Then I lost a baby to miscarriage and a sister to murder, and everything about Advent and Christmas felt wrong. My arms should be holding five babies instead of just four. Everyone arrived but my sister and her laugh. Claire and Abbie were anchors in my world, and I felt adrift without them, stuck somewhere between the ordinary time before I lost them and the joy I was supposed to feel but couldn’t.

And then I wondered what it felt like for God to send Jesus to us at Christmas. To send a part of his own heart to another world. To weave his Son into Mary’s womb and entrust this fetal God to a world that could hurt him. To be without him, until it is accomplished. Death was not the original plan, and Jesus’ birth is the first part in our salvation story. To work out our healing and draw us to himself, God experienced a loss like mine. He put an anchor in our world and waited.

In the nearly three years since Claire and Abbie died, I have been adjusting to having anchors in another world. There are moments when their absence is heavy, where I feel pulled under with sadness. When the chocolates are tucked away in my pantry, I feel Abbie hiding in there, the same way she always did to eat them without having to share with the kids.

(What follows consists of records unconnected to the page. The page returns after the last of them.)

PET-OMat-S (machine-learned potential) predicts that dihafnium nitride (Hf₂N) [P4₂/mnm] ((110) plane strained biaxially by -2.4%) has an energy relative to the unstrained cell of 22.14 meV/atom and a mean in-plane stress, positive in tension of -9.635 GPa.

DFT (PBEsol) gives hexagonal lanthanum oxysulfide ((112̄0) plane strained biaxially by +1.2%) an energy relative to the unstrained cell of 2.810 meV/atom and a mean in-plane stress, positive in tension of 2.046 GPa.

MACE-MPA-0 (machine-learned potential) predicts that GaAlPAs [Pmm2] ((001) plane strained biaxially by +0.5%) has an energy relative to the unstrained cell of 0.374 meV/atom and a mean in-plane stress, positive in tension of 0.539 GPa.

DFT-LDA gives rutile germanium dioxide ([100] axis strained uniaxially by +2%) an energy relative to the unstrained cell of 2.021 meV/atom and a uniaxial stress, positive in tension of 3.761 GPa.

SCAN predicts that wurtzite aluminum antimonide [P6₃mc] ([112̄0], [0001] shear strain component = +3%) has an energy relative to the unstrained cell of 2.141 meV/atom and a shear stress of 0.776 GPa.

MACE-MPA-0 (machine-learned potential) gives a 2D sheet of tungsten disulfide (WS₂) (biaxial in-plane strain ε = +0.75%) an energy relative to the unstrained cell of 1.695 meV/atom and a mean in-plane stress, positive in tension of 1.212 N/m.

DFT (PBE) predicts that tungsten trioxide (WO₃) [P1] (-2.25% biaxial strain in (001), no Poisson relaxation) has an energy relative to the unstrained cell of 11.01 meV/atom and a mean in-plane stress, positive in tension of -4.565 GPa.

rigid-ion Morse (force field) gives orthorhombic perovskite barium titanate ((001) plane strained biaxially by +3%) (remark: doubtful) an energy relative to the unstrained cell of 23.39 meV/atom and a mean in-plane stress, positive in tension of 9.290 GPa.

MACE-MPA-0 (machine-learned potential) gives Ag₅HgSbO₆ [P3̄1c] (-3.6% biaxial strain in (112̄0), no Poisson relaxation) an energy relative to the unstrained cell of 29.89 meV/atom and a mean in-plane stress, positive in tension of -9.521 GPa.

vdW-DF-cx gives AuCuSn₈ [C222] ([010] axis strained uniaxially by +1.6%) an energy relative to the unstrained cell of 0.691 meV/atom and a uniaxial stress, positive in tension of 0.561 GPa.

PET-OMat-S (machine-learned potential) predicts that CaHfNi₄Si₄ [C2/m] (uniaxial [100] strain of +2%, laterally clamped) has an energy relative to the unstrained cell of 4.063 meV/atom and a uniaxial stress, positive in tension of 4.442 GPa.

CHGNet 0.3.0 (machine-learned potential) predicts that Co₂GeSi [P2₁] ([100] axis strained uniaxially by +1.5%) has an energy relative to the unstrained cell of 0.549 meV/atom and a uniaxial stress, positive in tension of 0.897 GPa.

PET-OMat-S (machine-learned potential) predicts that TaNbO5 [P21/m] (+1.12% shear strain between [100] and [010]) has an energy relative to the unstrained cell of 0.304 meV/atom and a shear stress of 0.593 GPa.

r2SCAN meta-GGA gives β-yttrium disilicate [C2/m] ([001] axis strained uniaxially by +2%) an energy relative to the unstrained cell of 1.868 meV/atom and a uniaxial stress, positive in tension of 2.519 GPa.

DFT (PBEsol) predicts that Ge₂Sb₂Se₂Te₃ [Cm] ([100] axis strained uniaxially by +0.5%) has an energy relative to the unstrained cell of 0.106 meV/atom and a uniaxial stress, positive in tension of 0.262 GPa.

MACE-MPA-0 (machine-learned potential) gives Cr₃Ge [Pm3̄m] ((111) plane strained biaxially by -1.5%) an energy relative to the unstrained cell of 5.419 meV/atom and a mean in-plane stress, positive in tension of -4.876 GPa.

PBE+D3(BJ) gives GaNbS₄ [P2/m] (-1.5% biaxial strain in (100), no Poisson relaxation) an energy relative to the unstrained cell of 5.243 meV/atom and a mean in-plane stress, positive in tension of -2.615 GPa.

PET-OMat-S (machine-learned potential) predicts that MgCd₃Zn₂S₆ [P3m1] ([11̄00] axis strained uniaxially by -0.75%) has an energy relative to the unstrained cell of 0.226 meV/atom and a uniaxial stress, positive in tension of -0.419 GPa.

SevenNet-0 (machine-learned potential) predicts that bismuth tungstate (Bi₂WO₆) [Aea2] (uniaxial [001] strain of +1.6%, laterally clamped) has an energy relative to the unstrained cell of 1.412 meV/atom and a uniaxial stress, positive in tension of 1.897 GPa.

DFT (PBEsol) gives a 2D sheet of W₂S₃Se (biaxial in-plane strain ε = +1.5%) an energy relative to the unstrained cell of 6.645 meV/atom and a mean in-plane stress, positive in tension of 2.505 N/m.

PET-OMAD-S (machine-learned potential) gives ScTi₃N₄ [Pm3̄m] (+2% biaxial strain in (001), no Poisson relaxation) an energy relative to the unstrained cell of 13.44 meV/atom and a mean in-plane stress, positive in tension of 10.60 GPa.

PET-OMAD-S (machine-learned potential) predicts that InGa₂SbBi₂ [P3m1] ((0001) plane strained biaxially by +1.5%) has an energy relative to the unstrained cell of 3.580 meV/atom and a mean in-plane stress, positive in tension of 1.154 GPa.

rigid-ion Morse (force field) predicts that spinel cobalt orthosilicate ((001) plane strained biaxially by +1%) has an energy relative to the unstrained cell of 1.684 meV/atom and a mean in-plane stress, positive in tension of 2.724 GPa.

DFT (PBEsol) predicts that a sheet of MoSe2 (+2% uniaxial strain in its plane, at right angles to a shortest lattice vector, other dimensions held) has an energy relative to the unstrained cell of 4.058 meV/atom and a uniaxial stress, positive in tension of 2.223 N/m.

PBE+D3(BJ) predicts that Zn₂NCl [P3m1] ((0001) plane strained biaxially by -1%) has an energy relative to the unstrained cell of 2.129 meV/atom and a mean in-plane stress, positive in tension of -2.023 GPa.

MACE-MPA-0 (machine-learned potential) gives EuSnN₂ [P3m1] ((0001) plane strained biaxially by -0.8%) an energy relative to the unstrained cell of 0.139 meV/atom and a mean in-plane stress, positive in tension of -0.164 GPa.

DFT (PBEsol) gives FeSi-type RuGe ([110] axis strained uniaxially by -1%) an energy relative to the unstrained cell of 1.150 meV/atom and a uniaxial stress, positive in tension of -2.492 GPa.

DFT (PBE) gives Al₃BSb₄ [P4̄3m] ([001] axis strained uniaxially by -1%) an energy relative to the unstrained cell of 0.524 meV/atom and a uniaxial stress, positive in tension of -0.604 GPa.

EDIP (force field) predicts that 27R-SiC [R3m] (+2.4% biaxial strain in the (0001) plane) has an energy relative to the unstrained cell of 18.31 meV/atom and a mean in-plane stress, positive in tension of 11.44 GPa.

PET-OMat-S (machine-learned potential) gives 4H-copper ([112̄0] axis strained uniaxially by +1.5%) an energy relative to the unstrained cell of 1.019 meV/atom and a uniaxial stress, positive in tension of 1.751 GPa.

PET-OMAD-S (machine-learned potential) gives Sc₃RuIr₂P₃ [Amm2] ((010) plane strained biaxially by +2%) an energy relative to the unstrained cell of 11.90 meV/atom and a mean in-plane stress, positive in tension of 6.291 GPa.

SevenNet-0 (machine-learned potential) predicts that a 2D sheet of MoReSe₄ (biaxial in-plane strain ε = +1%) has an energy relative to the unstrained cell of 1.943 meV/atom and a mean in-plane stress, positive in tension of 0.938 N/m.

I hear her children laughing and it reminds me that joy is possible here and now, even with her in heaven. When the sun rises again, I remember how beautiful the morning was when we lost Claire. Beauty is a bridge between heaven and earth if I will drink it in.

There is no going back to a world with them in it. There is only adjusting to an anchor in another world, allowing my daughter and my sister to whisper to me here—from there. Adjusting is messy. I can change the plan, make a new memory, sit with my tears under the tree. The miracle of Christmas is that Jesus comes to sit with us in whatever these days bring. He was sent by the Father, bound by the Spirit, and Christmas is the celebration that the distance between this world and the next is not so far away.

May our hearts be held this Advent by the God who waits with us and for us. May our anchors in this world and the world to come be close to our hearts. And may Christmas bring healing and hope for our hearts and our world, today and always, Amen.